Thankfully, however, the vast majority of people collecting fossils are doing so for the right reasons and in the right way. Dr Colin Prosser, principal geologist at the agency Natural England, says: "We are happy for people to collect fossils responsibly. We could encourage it as good practice. Always get permission from the landowner, and avoid dangerous cliffs. Also, make a note of where you get the fossil from. There are many sites where fossil collecting does not damage the source of the resource."

A good example of responsible collecting yielding a public benefit was seen recently in Dorset. Here, the skeleton of a scelidosaurus (a plant-eater) was unearthed several years ago. It is set to go display at Bristol Museum later this month. The professional fossil-hunter David Sole found the skeleton in Charmouth – and he is loaning it rather than selling it at its market value (thought to be about £100,000).

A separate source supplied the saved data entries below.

Monoclinic Mn2FeAs2O8 from first principles

The starting structure is that of Mg2MnP2O8 (P21/c), with Mn replaced by Fe, Mg replaced by Mn, and P replaced by As.

Method
VASP relaxed the atoms and the lattice in PBE+U, with PBE PAW potentials (O, Mn_pv, Fe_pv, As), a 520 eV cutoff, Gaussian smearing of 0.05 eV, U = 3.9 eV on Mn d, U = 5.3 eV on Fe d and 5×3×3 k-points along the computed cell's own vectors. r2SCAN was run once at that geometry, with no U, from the same starting spins. The spins are collinear and spin–orbit coupling is left out, so no moment has an orbital part. An atom's moment is the part within a sphere round it, so the atoms' moments needn't add up to the cell's. In a test, such moments on V to Ni lay typically 0.2 to 0.4 μB from measured ordered moments. In a test, a search of spin orders like the one below ended with antiparallel spins for three in four known antiferromagnets, and with parallel ones for seven in eight ferromagnets.

Computing times, on virtual CPUs of a shared Intel Xeon server
Method | k-points | Work | Runs | Total CPU time
PBE+U (VASP) | 5×3×3 | 1 cell of 26 atoms, relaxed | 8 | 11 h
r2SCAN (VASP) | 5×3×3 | 1 cell of 26 atoms, fixed geometry | 1 | 3.7 h
A total includes any relaxation, mostly from another method's geometry, and further runs for band edges, spin states, other properties or references, whose cells and meshes can differ.

The PBE+U formation energy is against the pure elements, each relaxed by the same method but with no U on Mn or Fe. It includes the fitted corrections of Wang et al. (2021) that the Materials Project uses: −0.687 eV for each O, −1.668 eV for each Mn and −2.256 eV for each Fe. In a test on known compounds, such values lay typically 0.05 eV per atom from measured enthalpies, and over 0.18 in one case of ten. It doesn't show whether the crystal is stable against other compounds.

Results
Property | Method and value
Net spin moment of the 26-atom cell | PBE+U gives 0.00 μB, r2SCAN gives 0.00 μB
Formation energy | PBE+U gives −1.863 eV/atom
Volume | PBE+U gives 15.01 Å³ per atom

In PBE+U the state given has antiparallel spins that cancel, and a gap at the computed k-points. Its spins started with sizes of 5 μB on Mn and 5 μB on Fe. The crystal was first relaxed from a start with parallel spins, and two other patterns of signs were then tried at that geometry. The lower lay 5 meV per atom of Fe or Mn below the first state, so it was relaxed in its turn and is the one given. The first had parallel spins, with a net moment of 28.00 μB for this cell. So small a difference leaves the true order open. The relaxation kept the symmetry of the atoms and their starting spins. Any distortions of under 0.02 Å were then averaged out.

Structure
The crystal is monoclinic (P21/c). Its 26-atom cell in POSCAR format:
Mn2FeAs2O8
1.0
5.5116 0 0.0559
0 8.7566 0
-4.9184 0 8.0354
O Mn Fe As
16 4 2 4
Direct
0.7362 0.6449 0.0487
0.7362 0.8551 0.5487
0.2638 0.3551 0.9513
0.2638 0.1449 0.4513
0.2902 0.6891 0.1136
0.2902 0.8109 0.6136
0.7098 0.3109 0.8864
0.7098 0.1891 0.3864
0.8114 0.8684 0.259
0.8114 0.6315 0.759
0.1886 0.1316 0.741
0.1886 0.3684 0.241
0.7979 0.5654 0.3601
0.7979 0.9346 0.8601
0.2021 0.4346 0.6399
0.2021 0.0654 0.1399
0.0073 0.6454 0.6095
0.0073 0.8546 0.1095
0.9927 0.3546 0.3905
0.9927 0.1454 0.8905
0 0.5 0
0 0 0.5
0.6505 0.6909 0.196
0.6505 0.8091 0.696
0.3495 0.3091 0.804
0.3495 0.1909 0.304

Spin moments in μB, in the same order of atoms:
PBE+U: −0.03 0.03 −0.03 0.03 −0.03 0.03 −0.03 0.03 −0.01 0.01 −0.01 0.01 0.03 −0.03 0.03 −0.03 4.62 −4.62 4.62 −4.62 −3.77 3.77 0.00 0.00 0.00 0.00
r2SCAN: −0.05 0.05 −0.05 0.05 −0.05 0.05 −0.05 0.05 −0.01 0.01 −0.01 0.01 0.05 −0.05 0.05 −0.05 4.53 −4.53 4.53 −4.53 −3.68 3.68 0.00 0.00 0.00 0.00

Another collector operating in the area has perfected a technique for extracting entire skeletons of ichthyosaurs (giant marine reptiles) from rock beds. Richard Edmonds says the collector could receive up to £24,000 per skeleton, but adds that the sum could be justified given the effort involved in discovering, excavating and preserving the fossil finds.

Edmonds adds: "If people did not collect fossils from our beaches, the sea would take them away and we would never have known they existed. It is not so simple as saying that taking fossils as a bad thing. As long as people make the scientists aware of what they have found, then we are happy to let them keep it. Many people such as David Attenborough were inspired into a love of the natural world through fossil-hunting. As long as it doesn't deplete the site, it's good."

People can also be encouraged to behave properly through "voluntary registration schemes". Scotland has the Scottish Fossil Code, which tries to ensure that fossil-hunters keep the scientists informed about what they're doing and what they find. "Crucially, it will encourage the responsible collecting and care of fossils," says Colin Galbraith, the director of policy and advice for Scottish Natural History.

But, wherever the fossils, bones and skeletons have come from, one thing is sure; lots of Jurassic parts are set to make an appearance at an auction house near you soon.

Jurassic parts: how much fossils fetch at auction

*The largest and best-preserved Tyrannosaurus rex ever discovered was found in 1990 by the palaeontologist Sue Hendrickson, and named after her. It was sold at a Sotheby's auction in 1997 for £4m, the highest sum ever paid for a dinosaur specimen. It is now on display at the Field Museum in Chicago.

*The second near-complete skeleton of a large dinosaur ever to go for public auction, a Triceratops, went on sale in April at Christie's in Paris. The dinosaur, with its missing bones replaced by resin replicas, was the star attraction at a "monster sale". It was dug up by a rancher in North Dakota and bought by an unnamed "Western European" collector four years ago.

*The most expensive fossilised skeleton ever sold in Britain was a plesiosaur that fetched £35,000 in London in 2005. The plesiosaur – an aquatic reptile, and not a true dinosaur – was distinguished by what is believed to have been its small head, long and slender neck, broad turtle-like body and paddle-like legs.

*Other objects recently up for auction include a plesiosaur tooth in opal from 110 million years ago, and a tibia from a two-metre-high apatosaurus (the long-necked dinosaur formerly known as the brontosaurus) from the Jurassic period, about 150 million years ago. Many of the lots at the Christie's sale in Paris were taken from collections of fossils assembled by European aristocrats in the 18th and 19th centuries, a time when amassing large collections of fossils was fashionable.